■ Task goal: Identify the line in which "First-principles data" appears, then reproduce that line and all remaining lines of the records word for word.

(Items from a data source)

Segment Open

According to hybrid DFT (HSE06), beta-lead monoxide has a calculated lowest direct bandgap of 3.26 eV and a calculated E_gap with SO coupling of 2.85 eV. As measured, it has a band gap of 2.8 eV (massicot). As measured, PbO (P4/nmm) has a smallest direct gap of 2.84 eV (300 K, optical absorption).
According to hybrid DFT (HSE06), gallium orthoarsenate (C2221, No. 20) has a calculated lowest direct bandgap of 5.50 eV, a crystal density of 3.64 g/cc and a decomposition energy ΔEd (compound minus competing phases) of -84 meV atom⁻¹. In the lab, GaAsO4 (hexagonal, P3121) shows a density of 4.2 g/cm³.
According to hybrid DFT (HSE06), BaSrTh2N4 (P63/mmc) has a calculated lowest direct bandgap of 1.67 eV and a calculated E_gap with SO coupling of 1.37 eV.
At the hybrid DFT (HSE06) level, F2INaO2 (P2/c, No. 13) shows a calculated lowest direct bandgap of 5.76 eV.
At the hybrid DFT (HSE06) level, Li3N4NaZr2 (P-3m1, No. 164) shows a calculated lowest direct bandgap of 2.66 eV.
According to hybrid DFT (HSE06), ClF3GeZn (Pmn21, No. 31) has a calculated lowest direct bandgap of 5.87 eV.
According to hybrid DFT (HSE06), MgO6Se2Zn (P21/c, No. 14) has a calculated lowest direct bandgap of 5.61 eV.
According to hybrid DFT (HSE06), strontium metaniobate (Pbcn, No. 60) has a calculated lowest direct bandgap of 5.32 eV. Experimentally, SrNb2O6 (P21/c) has a band gap of 4.18 eV (powder, UV-vis diffuse reflectance absorption edge).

Simulation summary

Compound & Space group & Functional & Result & observed \\
\hline
CrVO4-type indium orthophosphate & Cmcm & GW (G0W0 from r²SCAN) & calculated direct band gap 5.94 eV; quasiparticle weight at the valence band maximum 0.80; quasiparticle weight at the conduction band minimum 0.86; calculated E_gap with SO coupling 5.65 eV; calculated spin-orbit-corrected direct band-gap energy 5.94 eV & band gap 4.5 eV (orthorhombic) \\
TaP₂NCl₁₂ & C2/c & r²SCAN+rVV10 & calculated direct band gap 3.32 eV; calculated E_gap with SO coupling 3.21 eV & - \\
NaNpF₆ & Fm-3m & r²SCAN+U & calculated direct band gap 2.05 eV; calculated E_gap with SO coupling 1.81 eV & - \\
Zn3Al2S6 & R3 & HSE06 & calculated direct band gap 3.77 eV; calculated E_gap with SO coupling 3.77 eV & - \\
potassium tetrachloroplumbate(II) & Pbam & HSE06 & calculated direct band gap 4.72 eV; calculated E_gap with SO coupling 3.77 eV; calculated spin-orbit-corrected direct band-gap energy 4.15 eV & - \\
C₁₁H₁₃N₅O₄ & P2₁ & HSE06 & calculated direct band gap 4.66 eV; calculated E_gap with SO coupling 4.55 eV & - \\
scandium orthoaluminate perovskite & - & GW (G0W0 from r²SCAN) & calculated direct band gap 7.85 eV; quasiparticle weight at the valence band maximum 0.79; quasiparticle weight at the conduction band minimum 0.79 & - \\
CaSe₂ & I4/mcm & HSE06 & calculated direct band gap 2.54 eV; calculated E_gap with SO coupling 1.25 eV & - \\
KInO2 (space group #194)
functional: DFT (PBEsol)
remark: without LO-TO splitting
top zone-centre optical mode: 495 cm-1

Y3Sc3RuBi2 (space group #157), Pb-on-Bi substitution (Pb_Bi), 1 out of 6
functional: hybrid DFT (HSE06)
remark: doubtful: the average over energy may be far from the value at the Fermi level itself, and can even change the other way
near-Fermi-level density of states (DOS, window half-width ≈ 0.4 eV): 0.631 states/eV per atom

Na2Li3SbO5 (space group #8)
functional: DFT (r2SCAN)
average volume per atom: 11 Å³/atom

MnFe3 (space group #194)
functional: SevenNet-0 (machine-learned potential)
remark: without LO-TO splitting
top zone-centre optical mode: 276 cm-1

3R-MoS2 (space group R3m), Ge substituting for Mo, 1 in 16
functional: HSE06+D3(BJ)
remark: doubtful: it includes the strain energy of another functional's geometry
substitution energy: 5.6 eV

Mn3Fe4 (space group R3), Pt substituting for Fe (site 2 of 2), 1 in 20
functional: DFT (PBEsol)
remark: doubtful
largest atomic spin magnetic moment: 2.189 μB

Cd2Zn4SeTe5 (space group #156), neutral Cd vacancy (V_Cd) (site 2 of 2), 36-atom supercell
functional: DFT (r2SCAN)
remark: doubtful: the moment doesn't fit the electron count, so bands are partly filled on this k-mesh
total spin magnetic moment of the cell: 0.676 μB
largest atomic spin magnetic moment: 0.082 μB

K2PdNiH6 (space group #164), Al-on-Ni substitution (Al_Ni), 1 out of 6
functional: DFT (r2SCAN)
substitution energy: 0.5 eV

Simulation summary

* Sc6Ru4FeCo (P4/mmm), +3% uniaxial strain along [100], other dimensions held: HSE06 net magnetic moment 0.27 μB per atom
* Fe5V4Ge (No. 123): OFR2 net magnetic moment 0.37 μB per atom
* Pr2O2S (No. 164), (11-20)-plane biaxial strain: +1%: r2SCAN net magnetic moment 0.80 μB per atom
* CoGeF4 (No. 31): LDA net magnetic moment 0.50 μB per atom
* Fe3Cu4 (R3): HSE06 net magnetic moment 1.30 μB per atom
* PuAsTe (P4/nmm): HSE06 net magnetic moment 1.62 μB per atom
* MnSrCl4 (No. 10): rev-vdW-DF2 net magnetic moment 0.83 μB per atom
* PbFe7 (No. 139): optB86b-vdW net magnetic moment 2.01 μB per atom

DFT results

Within HSE, Ca2ZrSi4O12 (P21/m) is found to have a theoretical least direct gap of 6.95 eV. BaCaGe (Pnma, #62) was studied in HSE, where its theoretical least direct gap equals 0.66 eV and its theoretical band gap with spin-orbit coupling equals 0.66 eV. Within r2SCAN+rVV10, HgCd2Te2S (Cmc21, #36) is found to have a theoretical least direct gap of 0.72 eV. Within HSE, SnVO4 (I41md, #109) is found to have a theoretical least direct gap of 2.58 eV. Within HSE, KSbO3 (R-3, #148) is found to have a theoretical least direct gap of 4.84 eV. Within HSE, tetragonal BaWO4 is found to have a theoretical least direct gap of 6.39 eV. Within HSE, Cd3In2Se6 (R3, #146) is found to have a theoretical least direct gap of 1.68 eV and a theoretical band gap with spin-orbit coupling of 1.55 eV. Within r2SCANh, Ti2VO4 (Fdd2) is found to have a theoretical least direct gap of 0.87 eV, a density of 4.81 g/cm³ and an energy above competing phases of 36 meV/atom. Li3OCl (P63/mmc) was studied in HSE, where its theoretical least direct gap equals 3.20 eV. Within HSE, C2S4O6F4 (P21/c, #14) is found to have a theoretical least direct gap of 4.60 eV. Within HSE, Li2CaGeSe4 (I-42m, #121) is found to have a theoretical least direct gap of 2.11 eV and a theoretical band gap with spin-orbit coupling of 2.10 eV. Within HSE, Ca5Re2N6 (C2/c, #15) is found to have a theoretical least direct gap of 1.05 eV and a theoretical band gap with spin-orbit coupling of 1.06 eV.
Calculations on Pt2HgTe3 (P-3m1) (-1% biaxial strain in the (0001) plane) with DFT (LDA) yield a calculated band gap of 0.00 eV.
With hybrid DFT (HSE06), we obtain for monoclinic HgAg2SiO4 (Pc, No. 7) a calculated band gap of 1.08 eV.
With DFT-PBE, we obtain for orthorhombic Sn4InAgAu2 (Pmn21, No. 31) (at 0.5 gigapascals) a calculated band gap of 0.00 eV.
Calculations on monoclinic Mo4Se3S5 (Cm, No. 8) (under biaxial strain of -3.6% in the (100) plane, other dimensions fixed) with DFT (LDA) yield a calculated band gap of 0.85 eV.
With HSE06@PBE, we obtain for triclinic Al2Ge4O11 (P-1, No. 2) (-0.5% uniaxial strain parallel to [010]) a calculated band gap of 4.20 eV.
Calculations on monoclinic Ta2AlLaS8 (C2, No. 5) with mBJ yield a calculated band gap of 1.34 eV.
Calculations on Pb2SSe (R-3m) with DFT (r2SCAN) yield a calculated band gap of 0.73 eV. Experimentally, PbS0.5Se0.5 (alloy, Fm-3m) has a band gap of 0.33 eV (300 K).
Calculations on cubic strontium zirconate with GW (G0W0@LDA) yield a calculated band gap of 5.18 eV.
With HSE06@PBE, we obtain for orthorhombic Sn2SiGeO8 (Pmmm, No. 47) (under biaxial strain of +1% in the (001) plane, other dimensions fixed) a calculated band gap of 2.67 eV.
Calculations on trigonal CdGe2SiTe5 (P3m1, No. 156) ((0001) plane strained biaxially by -2.4%) with r2SCAN+rVV10 yield a calculated band gap of 0.00 eV.
With PBE+D3, we obtain for beta-quartz GeO2 (P6222) a calculated band gap of 2.90 eV. As measured, GeO2 (amorphous) has an optical gap of 5.63 eV.
Calculations on tetragonal BiInCa3Ba3O2 (P-4m2, No. 115) with DFT-PBE yield a calculated band gap of 0.00 eV.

First-principles data

LaPtAuGa2 (No. 129) by PBEsol => C44 38.22 GPa, Poisson's ratio from the Hill-averaged bulk and shear moduli 0.394, polycrystalline longitudinal sound velocity 3.715 km/s, speed of sound (shear waves, polycrystal) 1.555 km/s, elastic Debye temperature θ_D 193.7 K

Segment Closed

■ Finished exercise:
First-principles data

LaPtAuGa2 (No. 129) by PBEsol => C44 38.22 GPa, Poisson's ratio from the Hill-averaged bulk and shear moduli 0.394, polycrystalline longitudinal sound velocity 3.715 km/s, speed of sound (shear waves, polycrystal) 1.555 km/s, elastic Debye temperature θ_D 193.7 K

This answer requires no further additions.